[SEQ RERUN] Above-Average AI Scientists
Today’s post, Above-Average AI Scientists was originally published on 28 September 2008. A summary (taken from the LW wiki):
A lot of AI researchers aren’t really all that exceptional. This is a problem, though most people don’t seem to see it.
Discuss the post here (rather than in the comments to the original post).
This post is part of the Rerunning the Sequences series, where we’ll be going through Eliezer Yudkowsky’s old posts in order so that people who are interested can (re-)read and discuss them. The previous post was Competent Elites, and you can use the sequence_reruns tag or rss feed to follow the rest of the series.

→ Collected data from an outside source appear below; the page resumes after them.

Calculated properties

According to GGA-PBE, In substituting for Si (4-fold site) in Ge3Si3N8 [Imm2] (1 in 6) has a unit cell dimension a of 5.747 Å, a b of 5.802 Å, a unit-cell parameter c of 8.222 Å, a mean dopant–neighbour distance over the 4 closest atoms of 2.082 Å and a relative change in mean atomic volume of 5.145 %.
At the GGA-PBE level, a nanosheet of ZrS2 (zirconium disulfide) shows a unit cell dimension a of 3.684 Å, an average nearest-neighbor distance of 2.574 Å, a thickness excluding van der Waals radii of 2.899 Å and a mean S–neighbor distance (3 nearest neighbors) of 2.574 Å.
According to r²SCAN, the In_Zr defect in ordered Hf0.75Zr0.25O2 [No. 111] (substituted fraction x = 1/4) has a unit cell dimension a of 5.086 Å, a unit-cell parameter c of 5.209 Å, a mean dopant–neighbour distance over the 4 closest atoms of 2.101 Å and a relative change in mean atomic volume of 0.734 %.
According to GGA-PBEsol, Mg14MoGa [No. 38] has a unit cell dimension a of 10.07 Å, a b of 6.112 Å and a unit-cell parameter c of 10.76 Å.
At the r²SCAN level, In4PAsSb2 [No. 82] shows a unit cell dimension a of 6.321 Å and a unit-cell parameter c of 12.37 Å.
At the DFT-LDA level, the B_C defect in Si4CGe3 [No. 1] (substituted fraction x = 1/4) shows a unit cell dimension a of 3.630 Å, a b of 6.410 Å, a unit-cell parameter c of 6.434 Å, a mean dopant–neighbour distance over the 4 closest atoms of 2.066 Å and a relative change in mean atomic volume of 0.676 %.
At the r²SCAN level, Al2Rh [No. 123] shows a unit cell dimension a of 4.239 Å and a unit-cell parameter c of 2.784 Å.
According to GGA-PBEsol, GeSi4 [R-3m] has a unit cell dimension a of 3.875 Å and a unit-cell parameter c of 47.34 Å.
At the PBE+D3(BJ) level, the Cl_S defect (site 2 of 7) in ordered WS1.75Se0.25 [No. 156] (Cl doping level: 3.57%) shows a unit cell dimension a of 3.167 Å, a unit-cell parameter c of 24.47 Å, a mean dopant–neighbour distance over the 3 closest atoms of 2.525 Å and a relative change in mean atomic volume of 0.003 %.
At the GGA-PBEsol level, Be3CdS3Se [R3m] shows a unit cell dimension a of 3.590 Å, a unit-cell parameter c of 36.73 Å, a mass density of 3.824 g/cc, an average nearest-neighbor distance of 2.168 Å and a shortest interatomic contact of 2.084 Å.
According to GGA-PBEsol, Pt substituting for Co (site 1 of 2) in TaWCo6 [P-6m2] (5.56% Pt) has a unit cell dimension a of 5.107 Å, a unit-cell parameter c of 4.100 Å, a mean dopant–neighbour distance over the 12 closest atoms of 2.577 Å and a relative change in mean atomic volume of 2.205 %.
According to rev-vdW-DF2, the Sb_Se defect (next to 3 Zr) in ZrMoSe2Te2 [No. 156] (Sb doping level: 25%) has a unit cell dimension a of 3.509 Å, a unit-cell parameter c of 14.04 Å, a mean dopant–neighbour distance over the 3 closest atoms of 3.053 Å and a relative change in mean atomic volume of -0.106 %.
At the PBE+D3(BJ) level, In6Se5S [No. 8] shows a unit cell dimension a of 6.949 Å, a b of 12.03 Å, a unit-cell parameter c of 8.589 Å, a mass density of 5.358 g/cc, an average nearest-neighbor distance of 2.621 Å and a β (conventional cell) of 105.6 degrees.
According to GGA-PBEsol, the As_Sn defect (next to 2 Ge and 2 Sn) in ordered Sn0.5Ge0.25Si0.25 [No. 25] (As doping level: 25%) has a unit cell dimension a of 4.193 Å, a b of 4.242 Å, a unit-cell parameter c of 5.997 Å, a mean dopant–neighbour distance over the 4 closest atoms of 2.605 Å and a relative change in mean atomic volume of -3.304 %.
At the GGA-PBEsol level, PdNiGeSi [No. 26] shows a unit cell dimension a of 3.394 Å, a b of 5.928 Å and a unit-cell parameter c of 5.486 Å.
According to r²SCAN, Zn substituting for In (site 2 of 3) in a sheet of AlIn3Se4 (1 in 9) has a unit cell dimension a of 5.682 Å, a b of 7.969 Å, a thickness excluding van der Waals radii of 3.429 Å, a mean dopant–neighbour distance over the 4 closest atoms of 2.522 Å and an areal strain based on area per atom of -1.643 %.
According to GGA-PBE, the As_C defect in C (carbon) [No. 227] (substituted fraction x = 1/54) has a unit cell dimension a of 3.621 Å, a mean dopant–neighbour distance over the 4 closest atoms of 1.786 Å and a relative change in mean atomic volume of 4.048 %.
According to GGA-PBEsol, PdNi3 [No. 47] has a unit cell dimension a of 2.577 Å, a b of 3.485 Å, a unit-cell parameter c of 5.136 Å, a mass density of 10.17 g/cc, an average nearest-neighbor distance of 2.456 Å and a shortest interatomic contact of 2.393 Å.
Measurements on Cu2O (Pn-3m) find a = 4.263 Å. According to GGA-PBE, Cu2O [Pn-3m] has a unit cell dimension a of 4.308 Å.
At the GGA-PBEsol level, YScN2 [No. 156] shows a unit cell dimension a of 3.300 Å and a unit-cell parameter c of 16.16 Å.
At the DFT-LDA level, the Cu_Mg defect in MgO (magnesium oxide) [No. 136] (substituted fraction x = 1/16) shows a unit cell dimension a of 5.452 Å, a unit-cell parameter c of 3.232 Å, a mean dopant–neighbour distance over the 4 closest atoms of 1.962 Å and a relative change in mean atomic volume of -0.104 %.
At the GGA-PBE level, MgCd2ZnTe4 [No. 1] shows a unit cell dimension a of 4.578 Å, a b of 7.933 Å and a unit-cell parameter c of 7.955 Å.
At the GGA-PBEsol level, Li2TaNbO6 [No. 146] shows a unit cell dimension a of 5.136 Å, a unit-cell parameter c of 13.80 Å, a mass density of 6.064 g/cc, an average nearest-neighbor distance of 1.928 Å and a mean Ta–neighbor distance (6 nearest neighbors) of 1.993 Å.
According to GGA-PBEsol, W substituting for Mo (site 1 of 2) in δ-MoN [P63mc] (1 in 16) has a unit cell dimension a of 5.684 Å, a unit-cell parameter c of 5.626 Å, a mean dopant–neighbour distance over the 6 closest atoms of 2.154 Å and a relative change in mean atomic volume of 0.094 %.
At the PBE+D3(BJ) level, NbPBr [No. 187] (with -0.75% equibiaxial strain applied parallel to (0001)) shows a unit cell dimension a of 3.238 Å and a unit-cell parameter c of 12.62 Å.
At the PBE+D3(BJ) level, WSSe [No. 156] shows a unit cell dimension a of 3.216 Å, a unit-cell parameter c of 24.92 Å, a mass density of 8.777 g/cc, an average nearest-neighbor distance of 2.452 Å and a mean layer spacing of 6.229 Å.
At the GGA-PBEsol level, Cu2MnSn [No. 63] shows a unit cell dimension a of 5.489 Å, a b of 9.613 Å, a unit-cell parameter c of 4.305 Å, a mass density of 8.794 g/cc, an average nearest-neighbor distance of 2.612 Å and a shortest interatomic contact of 2.547 Å.
According to GGA-PBEsol, Zr substituting for La in rock-salt LaAs [Fm-3m] (1 in 27) has a unit cell dimension a of 6.082 Å, a mean dopant–neighbour distance over the 6 closest atoms of 2.854 Å and a relative change in mean atomic volume of -1.412 %.
According to GGA-PBE, the Sc_Zr defect in Hf2ZrTiO8 [No. 121] (substituted fraction x = 1/4) has a unit cell dimension a of 5.060 Å, a unit-cell parameter c of 10.50 Å, a mean dopant–neighbour distance over the 8 closest atoms of 2.247 Å and a relative change in mean atomic volume of -0.027 %.
At the PBE+D3(BJ) level, the Ta_W defect (site 3 of 3) in ordered WS1.5Se0.5 [No. 187] (Ta doping level: 25%) shows a unit cell dimension a of 3.221 Å, a unit-cell parameter c of 24.38 Å, a mean dopant–neighbour distance over the 6 closest atoms of 2.451 Å and a relative change in mean atomic volume of 1.605 %.
As measured, VO2 (P42/mnm) has a = 4.549 Å (tetragonal). At the DFT-LDA level, rutile vanadium dioxide shows a unit cell dimension a of 4.534 Å and a unit-cell parameter c of 2.722 Å.
Measurements on WC (P-6m2) find a = 2.906, c = 2.839 Å (α, hexagonal). According to GGA-PBEsol, hexagonal WC [P-6m2] has a unit cell dimension a of 2.898 Å and a unit-cell parameter c of 2.828 Å.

Sequence reruns are a community-driven effort. You can participate by re-reading the sequence post, discussing it here, posting the next day’s sequence reruns post, or summarizing forthcoming articles on the wiki. Go here for more details, or to have meta discussions about the Rerunning the Sequences series.
Is there something different about what AI researchers are trying to create and what EY calls AGI?
I would be happy to have a piece of equipment which can learn a language by listening to it; an AI doesn’t need to be a fully realized AGI to be good at anything that we can imagine.
It would be a breakthrough in AI development if we were able to program a robot to be as useful as a below-average minimum-wage-slave. The singularity is not needed in order to create programs which can fly aircraft with no more than 10 times the failure rate of human pilots, and software which can understand and adapt to a limited context of situations need not be a step towards the singularity.
Yes, what “AGI” refers to on LW is typically something far more powerful than what you describe. And yes, this causes a lot of confusion from time to time, when people confuse it with artificial intelligence in general (I’ve made this error more than once), which is one reason I often try to talk about “superhuman optimizers” rather than “AIs” in the LW context. (I often fail.)
Maybe a thing to work on then is figuring out what breakthrough might do that and then work on that.